25.The Applicant’s current COM has held his case for a limited amount of time and did not recommend his release. The COM followed her predecessor’s assessment of risk and recommendation. The previous COM held his case from December 2019, and it cannot be said that the current COM’s decision to follow the recommendation of their predecessor (who had known the Applicant for longer) was anything other than sensible given her limited involvement in the case to date. The overall view of the probation service was not inconsistent; neither was the current COM’s recommendation irrational.

 

26.The consultant psychiatrist noted that the Applicant’s risks could be safely and effectively managed in the community with intense supervision once his depression is treated. This is conditionally supportive of release but requires the Applicant’s mental health to be stable and intense mechanisms of support and supervision to be in place. Regardless of the Applicant’s mental health, the panel’s decision notes that the intense level of support needed to satisfy the consultant psychiatrist that risks were manageable is not in place. This rationally supports its conclusion that the risk management plan would not protect the public from serious harm.

 

27.The legal test for irrationality essentially requires (in the context of parole) that the decision was so outrageously wrong that no sensible parole panel could have arrived at it.
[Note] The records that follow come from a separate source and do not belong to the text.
1. ordered CdS₀.₇₅Te₀.₂₅ in P-4m2, no. 115: PET-OMat-S (machine-learned potential) single-crystal elastic constant C44 20.28 GPa, ν (Hill average) 0.351, longitudinal wave velocity of the polycrystalline aggregate 3.742 km s⁻¹, transverse wave speed cT in a polycrystalline solid 1.791 km s⁻¹, Debye temperature derived from elastic moduli 196.3 K
2. Ga₄In₃P₇ in R3m, no. 160: PET-OMat-S+D3(BJ) (machine-learned potential) single-crystal elastic constant C44 33.17 GPa, ν (Hill average) 0.278, empirically predicted hardness HV 5.698 GPa, longitudinal wave velocity of the polycrystalline aggregate 5.258 km s⁻¹, transverse wave speed cT in a polycrystalline solid 2.916 km s⁻¹, Debye temperature derived from elastic moduli 342.8 K
3. Mg₃ZnSr₃Si₂ in P-62m, no. 189: MACE-MPA-0 (machine-learned potential) single-crystal elastic constant C44 32.65 GPa, ν (Hill average) 0.230, longitudinal wave velocity of the polycrystalline aggregate 4.846 km s⁻¹, transverse wave speed cT in a polycrystalline solid 2.870 km s⁻¹, Debye temperature derived from elastic moduli 319.5 K
4. AgBSnO4 in I-4: MACE-MPA-0 (machine-learned potential) single-crystal elastic constant C44 17.80 GPa, ν (Hill average) 0.390, longitudinal wave velocity of the polycrystalline aggregate 4.550 km s⁻¹, transverse wave speed cT in a polycrystalline solid 1.935 km s⁻¹, Debye temperature derived from elastic moduli 270.8 K
5. Zn₅Hg₂MgTe₈ in P3m1, no. 156: PET-OMAD-S+D3(BJ) (machine-learned potential) single-crystal elastic constant C44 14.47 GPa, ν (Hill average) 0.345, longitudinal wave velocity of the polycrystalline aggregate 3.361 km s⁻¹, transverse wave speed cT in a polycrystalline solid 1.633 km s⁻¹, Debye temperature derived from elastic moduli 177.6 K
6. AlGaNP in P3m1, no. 156: DFT-LDA single-crystal elastic constant C44 50.54 GPa, ν (Hill average) 0.295, empirically predicted hardness HV 7.977 GPa, longitudinal wave velocity of the polycrystalline aggregate 6.860 km s⁻¹, transverse wave speed cT in a polycrystalline solid 3.696 km s⁻¹, Debye temperature derived from elastic moduli 495.8 K
7. Ti₃ZrN₂S₂ in P3m1, no. 156: SevenNet-0 (machine-learned potential) single-crystal elastic constant C44 110.6 GPa, ν (Hill average) 0.296, longitudinal wave velocity of the polycrystalline aggregate 7.372 km s⁻¹, transverse wave speed cT in a polycrystalline solid 3.969 km s⁻¹, Debye temperature derived from elastic moduli 565.1 K
8. Sn₂Rh₂Ba in I4/mmm, no. 139: SevenNet-l3i5 (machine-learned potential) single-crystal elastic constant C44 13.21 GPa, ν (Hill average) 0.391, longitudinal wave velocity of the polycrystalline aggregate 3.014 km s⁻¹, transverse wave speed cT in a polycrystalline solid 1.277 km s⁻¹, Debye temperature derived from elastic moduli 147.3 K
9. Sc3Ru2Al in P4/mmm: PET-OMat-S (machine-learned potential) single-crystal elastic constant C44 49.26 GPa, ν (Hill average) 0.301, longitudinal wave velocity of the polycrystalline aggregate 5.522 km s⁻¹, transverse wave speed cT in a polycrystalline solid 2.944 km s⁻¹, Debye temperature derived from elastic moduli 376.4 K
10. ordered HgSe₀.₄Te₀.₆ in I-4m2, no. 119: PET-OMAD-S (machine-learned potential) single-crystal elastic constant C44 18.42 GPa, ν (Hill average) 0.372, longitudinal wave velocity of the polycrystalline aggregate 2.759 km s⁻¹, transverse wave speed cT in a polycrystalline solid 1.246 km s⁻¹, Debye temperature derived from elastic moduli 131.4 K
11. Mo₂TiNb₂ in I4/mmm, no. 139: PET-OMat-S (machine-learned potential) single-crystal elastic constant C44 29.04 GPa, ν (Hill average) 0.401, longitudinal wave velocity of the polycrystalline aggregate 5.225 km s⁻¹, transverse wave speed cT in a polycrystalline solid 2.124 km s⁻¹, Debye temperature derived from elastic moduli 279.0 K
12. FrYTe2 in P63/mmc: PET-MAD-S 1.6 (machine-learned potential) single-crystal elastic constant C44 14.15 GPa, ν (Hill average) 0.262, longitudinal wave velocity of the polycrystalline aggregate 2.847 km s⁻¹, transverse wave speed cT in a polycrystalline solid 1.618 km s⁻¹, Debye temperature derived from elastic moduli 155.9 K
13. Ti5TaAl2C4 in P-3m1: MACE-MPA-0 (machine-learned potential) single-crystal elastic constant C44 98.48 GPa, ν (Hill average) 0.210, longitudinal wave velocity of the polycrystalline aggregate 7.235 km s⁻¹, transverse wave speed cT in a polycrystalline solid 4.383 km s⁻¹, Debye temperature derived from elastic moduli 616.1 K
14. ordered Mg₀.₈Zn₀.₂Te in R3m, no. 160: SevenNet-l3i5 (machine-learned potential) single-crystal elastic constant C44 10.96 GPa, ν (Hill average) 0.328, longitudinal wave velocity of the polycrystalline aggregate 3.550 km s⁻¹, transverse wave speed cT in a polycrystalline solid 1.797 km s⁻¹, Debye temperature derived from elastic moduli 185.9 K
15. IrCe₆O₁₂ in R-3, no. 148: SevenNet-0 (machine-learned potential) single-crystal elastic constant C44 58.44 GPa, ν (Hill average) 0.332, longitudinal wave velocity of the polycrystalline aggregate 5.365 km s⁻¹, transverse wave speed cT in a polycrystalline solid 2.693 km s⁻¹, Debye temperature derived from elastic moduli 366.5 K
16. CdSnO3 in R3c: MACE-MPA-0 (machine-learned potential) single-crystal elastic constant C44 66.45 GPa, ν (Hill average) 0.302, longitudinal wave velocity of the polycrystalline aggregate 5.722 km s⁻¹, transverse wave speed cT in a polycrystalline solid 3.045 km s⁻¹, Debye temperature derived from elastic moduli 432.5 K; vs measured: CdSnO3 (perovskite structure, Pnma): longitudinal speed of sound = 6.33 km/s (polycrystal), transverse speed of sound = 3.38 km/s (polycrystal)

While I accept, as the panel did, that the Applicant’s continued imprisonment is causing him manifest frustration and distress, this does not mean the panel can ignore or disapply the public protection test. The Applicant is assessed as presenting a very high risk of serious harm to children and there was no unqualified professional support for release. The panel presents clear and coherent reasons for its decision and those reasons cannot be said to be so outrageously defiant of logic that every other sensible panel of the Parole Board would have concluded that the Applicant could be safely released. The legal test of irrationality sets a high bar, and this case does not meet it.

 

Decision

 

28. For the reasons I have given, I do not consider that the decision not to direct the Applicant’s release was irrational and accordingly the application for reconsideration is refused.